The firewall’s role is to filter and control network flow, protecting the system from external threats.

2. Captcha

For critical interfaces (e.g., user registration) a captcha is added to stop automated abuse. Early implementations used simple image captchas, which can be cracked by brute‑force tools. Increasing distortion improves security but harms user experience, raising registration friction.

Modern sliding‑puzzle captchas offer higher security. Captchas are also common for SMS‑based verification, where each SMS costs (e.g., 0.1 CNY). Unrestricted SMS endpoints can lead to expensive abuse.

3. Authentication

Protected APIs require the user to be logged in. The system extracts the user context; if the user object is non‑null, the request proceeds, otherwise it is rejected. For privileged actions (e.g., order approval) a custom permission annotation is added, and a gateway interceptor matches the request’s required permission against the user’s roles before allowing access.

4. IP Whitelist

Critical services such as a membership‑activation API often restrict callers to an IP whitelist. The whitelist can be stored in a dynamic configuration system (e.g., Apollo) or a database for scalability. Only requests from whitelisted IPs succeed; leaked endpoints are useless without a permitted IP. Internal services using Feign and internal DNS can bypass the whitelist because they are not reachable from the public internet.

5. Data Encryption

Traditional HTTP transmits data in clear text, exposing it to eavesdropping, spoofing, and tampering. HTTPS adds SSL/TLS (SSL = Secure Socket Layer, TLS = Transport Layer Security) to provide confidentiality, authentication, and integrity. The recommendation is to use HTTPS for all APIs, following the practice of major tech companies.

6. Rate Limiting

Beyond captchas, the SMS sending endpoint must enforce rate limits. A simple algorithm:

When a request arrives, query the most recent SMS record for the phone number.
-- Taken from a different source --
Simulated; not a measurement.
{"series": "The Σ3 (111)[1-10] symmetric tilt boundary in rock salt crystals", "what_changes": "the crystal", "about": "These values are gathered from the members' own records, and the series may have further members that aren't given here. A pair of members is compared in the methods that have both. The methods disagree on it if two put it in opposite orders, each by more than any stated margin, and it's otherwise too close to tell if one is within that margin. Signs are counted likewise. A percentage is null where the mean size is within the margin. Agreement between methods doesn't show that they're right.", "quantities": [{"quantity": "the boundary's energy, in J/m²", "methods_and_checks": [{"for": ["HfN", "TaC", "TiC", "TiN", "ZrN"], "about": "DFT at 0 K in the DFT code, on the lowest form that a search with potentials found, but for any that was set aside. r²SCAN relaxed it, and PBEsol and RPBE are single points, scaled to their own bulk volumes. The boundary has the crystal's own composition. The parted faces keep the boundary's repeat, with no larger reconstruction, and may keep part of the boundary. Our energies of conducting compounds' boundaries have no lab check, as we found no usable measurement."}, {"for": ["MgO"], "about": "DFT at 0 K in the DFT code, on the lowest form that a search with potentials found, but for any that was set aside. r²SCAN relaxed it, and HSE06 and PBEsol are single points, scaled to their own bulk volumes. The boundary has the crystal's own composition. The parted faces keep the boundary's repeat, or a small multiple of it, with no larger reconstruction, and may keep part of the boundary. Too few measurements could be compared to pass or fail our energies of oxides' boundaries. The mean error of r²SCAN was 0.83 J/m² for 2 loosely measured polycrystals, MgO and Al₂O₃ (45% of their size). Two or three ordered boundaries stood for each."}], "members": [{"member": "HfN", "r²SCAN": -0.118, "PBEsol": 0.004, "RPBE": -0.04}, {"member": "MgO", "r²SCAN": 0.692, "HSE06": 0.685, "PBEsol": 0.661}, {"member": "TaC", "r²SCAN": 0.221, "PBEsol": 0.209, "RPBE": 0.218}, {"member": "TiC", "r²SCAN": 1.015, "PBEsol": 0.905, "RPBE": 0.884}, {"member": "TiN", "r²SCAN": 0.437, "PBEsol": 0.398, "RPBE": 0.389}, {"member": "ZrN", "r²SCAN": 0.054, "PBEsol": 0.129, "RPBE": 0.104}], "agreement": {"margin": 0.02, "all methods": {"on_each_member's_sign": {"agree": 5, "disagree": 0, "too_close_to_tell": 1}, "on_each_pair's_order": {"agree": 15, "disagree": 0}}, "PBEsol against r²SCAN": {"on_each_member's_sign": {"agree": 5, "disagree": 0, "too_close_to_tell": 1}, "on_each_pair's_order": {"agree": 15, "disagree": 0}, "mean_difference": 0.000833, "mean_absolute_difference_as_percent_of_the_mean_size": 15.3, "mean_absolute_difference_in_changes_between_members_as_percent_of_their_mean_size": 19.5}, "RPBE against r²SCAN": {"on_each_member's_sign": {"agree": 5, "disagree": 0}, "on_each_pair's_order": {"agree": 10, "disagree": 0}, "mean_difference": -0.0108, "mean_absolute_difference_as_percent_of_the_mean_size": 16.8, "mean_absolute_difference_in_changes_between_members_as_percent_of_their_mean_size": 19.5}}}, {"quantity": "the work of separation, in J/m²", "methods_and_checks": [{"for": ["HfN", "TaC", "TiC", "TiN", "ZrN"], "about": "DFT at 0 K in the DFT code, on the lowest form that a search with potentials found, but for any that was set aside. r²SCAN relaxed it, and PBEsol and RPBE are single points, scaled to their own bulk volumes. The boundary has the crystal's own composition. The parted faces keep the boundary's repeat, with no larger reconstruction, and may keep part of the boundary. Our energies of conducting compounds' boundaries have no lab check, as we found no usable measurement."}, {"for": ["MgO"], "about": "DFT at 0 K in the DFT code, on the lowest form that a search with potentials found, but for any that was set aside. r²SCAN relaxed it, and HSE06 and PBEsol are single points, scaled to their own bulk volumes. The boundary has the crystal's own composition. The parted faces keep the boundary's repeat, or a small multiple of it, with no larger reconstruction, and may keep part of the boundary. Too few measurements could be compared to pass or fail our energies of oxides' boundaries. The mean error of r²SCAN was 0.83 J/m² for 2 loosely measured polycrystals, MgO and Al₂O₃ (45% of their size). Two or three ordered boundaries stood for each."}], "members": [{"member": "HfN", "r²SCAN": 5.15, "PBEsol": 5.95, "RPBE": 4.27}, {"member": "MgO", "r²SCAN": 4.37, "HSE06": 4.07, "PBEsol": 4.09}, {"member": "TaC", "r²SCAN": 8.25, "PBEsol": 8.85, "RPBE": 7.36}, {"member": "TiC", "r²SCAN": 9.19, "PBEsol": 9.85, "RPBE": 8.15}, {"member": "TiN", "r²SCAN": 6.63, "PBEsol": 7.27, "RPBE": 5.56}, {"member": "ZrN", "r²SCAN": 5.5, "PBEsol": 6.3, "RPBE": 4.73}], "agreement": {"margin": 0.04, "all methods": {"on_each_member's_sign": {"agree": 6, "disagree": 0}, "on_each_pair's_order": {"agree": 15, "disagree": 0}}, "PBEsol against r²SCAN": {"on_each_member's_sign": {"agree": 6, "disagree": 0}, "on_each_pair's_order": {"agree": 15, "disagree": 0}, "mean_difference": 0.537, "mean_absolute_difference_as_percent_of_the_mean_size": 9.7, "mean_absolute_difference_in_changes_between_members_as_percent_of_their_mean_size": 17.4}, "RPBE against r²SCAN": {"on_each_member's_sign": {"agree": 5, "disagree": 0}, "on_each_pair's_order": {"agree": 10, "disagree": 0}, "mean_difference": -0.93, "mean_absolute_difference_as_percent_of_the_mean_size": 13.4, "mean_absolute_difference_in_changes_between_members_as_percent_of_their_mean_size": 7.0}}}, {"quantity": "the excess volume, in Å³/Å²", "methods_and_checks": [{"for": ["HfN", "TaC", "TiC", "TiN", "ZrN"], "about": "DFT at 0 K in the DFT code, on the lowest form that a search with potentials found, but for any that was set aside. r²SCAN relaxed it, and PBEsol and RPBE are single points, scaled to their own bulk volumes. The boundary has the crystal's own composition. The parted faces keep the boundary's repeat, with no larger reconstruction, and may keep part of the boundary. Our energies of conducting compounds' boundaries have no lab check, as we found no usable measurement."}, {"for": ["MgO"], "about": "DFT at 0 K in the DFT code, on the lowest form that a search with potentials found, but for any that was set aside. r²SCAN relaxed it, and HSE06 and PBEsol are single points, scaled to their own bulk volumes. The boundary has the crystal's own composition. The parted faces keep the boundary's repeat, or a small multiple of it, with no larger reconstruction, and may keep part of the boundary. Too few measurements could be compared to pass or fail our energies of oxides' boundaries. The mean error of r²SCAN was 0.83 J/m² for 2 loosely measured polycrystals, MgO and Al₂O₃ (45% of their size). Two or three ordered boundaries stood for each."}], "members": [{"member": "HfN", "r²SCAN": 0.1}, {"member": "MgO", "r²SCAN": 0.12}, {"member": "TaC", "r²SCAN": 0.06}, {"member": "TiC", "r²SCAN": -0.02}, {"member": "TiN", "r²SCAN": 0.09}, {"member": "ZrN", "r²SCAN": 0.08}]}]}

If no record exists, send the SMS.

If a record exists and the last send time is more than 60 seconds ago, send a new SMS.

If the interval is less than 60 seconds, reject with “operation too frequent”.

This prevents rapid repeats but still allows a user to send one SMS every minute, yielding up to 1,440 messages per day per number. An attacker with 100 numbers could thus send 144,000 messages daily.

To curb daily abuse, a Redis counter is introduced:

Key = phone number, value = send count, TTL = 24 hours.

Before sending, check if the count exceeds a daily limit (e.g., 10). If exceeded, reject; otherwise, send and increment the counter.

The complete validation flow is illustrated in the accompanying diagram.

7. Monitoring

Logging every request and aggregating the data enables detection of traffic spikes. An automated monitor can send alerts (SMS or email) when abnormal patterns appear, allowing rapid manual intervention.

8. API Gateway

A unified API gateway provides a single entry point that performs filtering, authentication, and rate limiting before forwarding requests to downstream services. The request flow diagram shows how the gateway protects the internal APIs.